Home New printing system at Bridgewater College to save trees
Local

New printing system at Bridgewater College to save trees

Contributors

Bridgewater College plans to save 50 trees this year.

In its ongoing mission to make the college environmentally responsible and sustainable, Bridgewater has instituted a campus-wide printing system that eliminates laser printers from labs and classrooms and replaces them with 15 printing kiosks located throughout the campus. The new printing system is expected to reduce printing and paper use by 30 percent. The system is anticipated to  save paper equivalent to approximately 50 trees each academic year.

Also, the paper used in the kiosks contains 50 percent recycled materials.

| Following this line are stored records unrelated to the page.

Output of a DFT surrogate for real and hypothetical materials (not first-principles results).

Task: estimate the ML-DFT (r2SCAN) result for Ba₃Ti₄Si₃Ge₅Au₆ in #107.
Answer: spectral reflectance R(λ) at 550 nm 48.8 %

Q: What does ML-DFT (r2SCAN) give for ZnSbF₅ in #14?
A: The E_coh is 3.69 eV atom⁻¹.

Q: What does ML-DFT (r2SCAN) give for CrMnB in #156?
A: The interband contribution to ε2 at 5 eV is 10.5.

Q: What does ML-DFT (r2SCAN) give for K₃Ca₂PuO₆ in #12?
A: The net magnetization is 0.243 μB per atom.

Task: estimate the ML-hybrid DFT (HSE06) result for Nb₅Al₂Bi₃O₂₀ in #9.
Answer: electronic dipole polarizability 46.4 Å³ per formula unit

Q: What does ML-DFT (r2SCAN) give for NbSi in #62?
A: The ρλ product along the least favorable axis is 13.7 ×10⁻¹⁶ Ω m².

Task: estimate the ML-DFT (r2SCAN) result for Zr₂FeAl₃ in #166.
Answer: interband contribution to ε2 at 1.5 eV 24.6

Q: What does ML-r²SCAN+rVV10 give for In7Ge2P7 in R3m?
A: The RMS Fermi velocity is 4.54 ×10⁵ m/s.

Task: estimate the ML-r²SCAN+rVV10 shifted to the HSE06 gap result for Ca2IrH7 in C2/c.
Answer: photon energy at which the direct absorption coefficient reaches 1 μm⁻¹ 4.35 eV

Task: estimate the ML-r²SCAN+U and HSE06 result for BiCr₂ScO₆ in #146.
Answer: max. piezo charge constant d (shear mode) 9.0 pC/N

Q: What does ML-hybrid DFT (HSE06) give for KPbScCl₆ in #163?
A: The estimated Eg^dir is 5.13 eV.

Task: estimate the ML-r²SCAN+rVV10 result for Rb₂AgTaSe₄ in #70 (temperature: 300 K).
Answer: percentage of κ_lat carried by phonon coherences 28.8

Q: What does ML-DFT (r2SCAN) give for Ti₂Ag₂Ru₃ in #12?
A: The avg. Im ε_inter for λ from 800 to 2500 nm is 43.9.

Task: estimate the ML-DFT (r2SCAN) result for GaGe2Pt9 in Pmn21.
Answer: R_min at the reflectivity dip 57.3 %

Q: What does ML-DFT (r2SCAN) give for CsSc₂CuS₄ in #63 (temperature: 300 K)?
A: The CV is 1.76 MJ/(m³ K).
crystal; space group; functional; remark; result
Gd2O2BrCl; #99; ML-r2SCAN+rVV10; -; magnetisation 0.000 T
Zn7Ni28Ag22Pd7; Pm; ML-DFT-r2SCAN; -; longitudinal sound speed 4.55 km/s
a-Si61N28C11 (density 2.512 g/cm³); -; ML-r2SCAN+rVV10; a learned potential made the glass; mean bond length 1.992 Å
Sr8Au2Zn; #12; ML-DFT-r2SCAN; -; plasmonic quality −ε1/ε2 at 633 nm 0.99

Estimates from a network trained on simulations (not first-principles results):

According to ML-r2SCAN+rVV10, 1L SnS supported on Pb(111) has a Wad (unrelaxed) of 0.47 J/m^2.
At the ML-r2SCAN with HSE06 band edges level, the Mg_Si defect in Ag₂MgSiSe₄ (space group #121) (at the chemical potential limit most favorable to the defect) (remark: further charges may be stable) shows an E_form (EF at midgap) of 1.29 eV.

Formula, Space group, Functional, Result
AgPd₉Sb₂, "P4/mmm, tetragonal", ML-DFT (r2SCAN), stiffness coefficient c12 139 GPa
Mg2Cu3Pt2, C2/m, ML-DFT (r2SCAN), 700–1350 nm absorption cross section per volume of a sphere in water in the small-particle limit 4.2 μm²/μm³
Na₂CuO₂, "Immm, orthorhombic", ML-DFT (r2SCAN), m*_DOS (electrons) 8 m₀
CaCrO(NbO4), C2/c, ML-r²SCAN+U, universal anisotropy index A^U 3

Na7H3N4O15 (P-3)
functional: ML-r²SCANh
electronic permittivity: 2.15

LuGa8V7O24 (P-3m1)
functional: ML-r²SCAN+U and HSE06
electronic permittivity: 4.45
SrAg4Sn2 (P42/mnm) / ML-r²SCAN / Re εr at 633 nm wavelength -6.5
TaGaAl2 (P4/mmm) / ML-r²SCAN / Re εr at 633 nm wavelength 7.6
CaFe3Si2 (P63/mmc) / ML-r²SCAN / Re εr at 633 nm wavelength -3.2
Sr3Ni2In3 intermetallic (#12) / ML-r²SCAN / Re εr at 633 nm wavelength -5.7
LaRhIrGe2 (I-4m2) / ML-r²SCAN / Re εr at 633 nm wavelength 3.6
BaCu8Si4 (I4/m) / ML-r²SCAN / Re εr at 633 nm wavelength -1.8
La2FeRuAs2O2 (#164) / ML-r²SCAN / Re εr at 633 nm wavelength 9.1
Ba8ZnGa3 intermetallic (#123) / ML-r²SCAN / Re εr at 633 nm wavelength -5.0
Sr2TiGaPt2 intermetallic (#15) / ML-r²SCAN / Re εr at 633 nm wavelength 1.0
V28In2Si5W11 (#14) / ML-r²SCAN / Re εr at 633 nm wavelength 1.2
CuPd6Ga intermetallic (#123) / ML-r²SCAN / Re εr at 633 nm wavelength -9.5
CaY2Ni intermetallic (#63) / ML-r²SCAN / Re εr at 633 nm wavelength -4.2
Machine-learning estimates (not calculations):

compound; space group; case; functional; remark; (+1/0) donor level above the valence band [eV]
In7AlP8; F-43m; interstitial P; ML-r2SCAN+rVV10 with HSE06 band edges; further charges may be stable; 0.80
Sr3Al2P4; C2/c; P vacancy; ML-HSE; further charges may be stable; 1.52
Na4CdUO6; C2/m; In_Cd center; ML-HSE; further charges may be stable; 2.74
Ba2CaO3; Immm; Ca_i center; ML-HSE; further charges may be stable; 3.58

Approximate values from a learned model for materials that may not exist (not simulated directly).

BaAl2Se4 (Cccm) | ML-r²SCAN and r²SCAN+rVV10 | total (electronic + ionic) dielectric constant: 8.1
Li3UV2S6 (C2/m) | ML-r²SCAN and r²SCAN+rVV10 | total (electronic + ionic) dielectric constant: 18.5
LaYC2O6F2 (P3221) | ML-r²SCAN and r²SCAN+rVV10 | total (electronic + ionic) dielectric constant: 10.2
LiBaBS3 (P-3m1) | ML-HSE06 | total (electronic + ionic) dielectric constant: 11.1
H32C26N2O7 (C2/c) | ML-r²SCAN and r²SCAN+rVV10 | total (electronic + ionic) dielectric constant: 3.81
CuVO3 (Pnma) | ML-r²SCAN+U, with HSE06's ε∞ | total (electronic + ionic) dielectric constant: 21.0
Zr2TiCu3O9 (P1) | ML-r2SCAN | total (electronic + ionic) dielectric constant: 26.4
Rb2MgHfO4 (I-4) | ML-PBE0 | total (electronic + ionic) dielectric constant: 8.5
Be2Al3BO8 (P21/m) | ML-r²SCAN+U | total (electronic + ionic) dielectric constant: 8.3
KAs4O6I (Cmc21) | ML-r²SCAN+U and HSE06 | total (electronic + ionic) dielectric constant: 10.0
mercury(II) tungstate (C2/c) | ML-r2SCAN | total (electronic + ionic) dielectric constant: 13.7
MgCa2UO6 (R3) | ML-HSE06 | total (electronic + ionic) dielectric constant: 13.1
Properties predicted by machine learning for materials that may not exist.

Rh(001) deposited on LaGaO3(010) (orthorhombic perovskite type) by ML-r2SCAN+rVV10 (remark: this method failed a lab check) → work of separation (WoS) 2.41 J/m²
Pd(111) deposited on Al2O3(100) (β-gallia structure) by ML-r2SCAN+rVV10 (remark: this method failed a lab check) → work of separation (WoS) 0.78 J/m²
Ba(110) deposited on K-terminated KMgF3(001) (cubic perovskite type) by ML-r2SCAN+rVV10 (remark: this method failed a lab check) → work of separation (WoS) 0.26 J/m²
Ca(001) on HfGeO4(001) (scheelite structure) by ML-r2SCAN+rVV10 (remark: this method failed a lab check) → work of separation (WoS) 2.00 J/m²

Students are able to wirelessly send documents to the kiosks for printing from anywhere on campus or print documents from a USB at any kiosk. Since the college doesn’t use printing to generate revenue, only a small fee is charged per printed document with the system – about eight cents for black and white and 45 cents for color. Students’ printing accounts will be preloaded each semester with a stipend of $5.

“The college has undertaken this initiative to enhance its sustainability efforts,” said Terry Houff, chief information officer and director of Bridgewater’s C.E. Shull Information Technology Center. “People tend to print a lot of material without thinking twice about whether it is necessary. The new system will challenge everyone to consider what can be used electronically rather than in paper form.”

The system itself is called WEPA, which stands for “Wireless Everywhere, Print Anywhere.” The brainchild of New Jersey-based Heartland Payment Systems, WEPA is designed to eliminate an institution’s dependence on equipment purchases and leases, hardware and software licenses and maintenance and server integration fees, all the while offering students enhanced convenience and cutting-edge printing technology.

Houff noted that the WEPA method is more economical per page than printing from a personal inkjet printer and that all WEPA kiosks print in vibrant, high-definition color.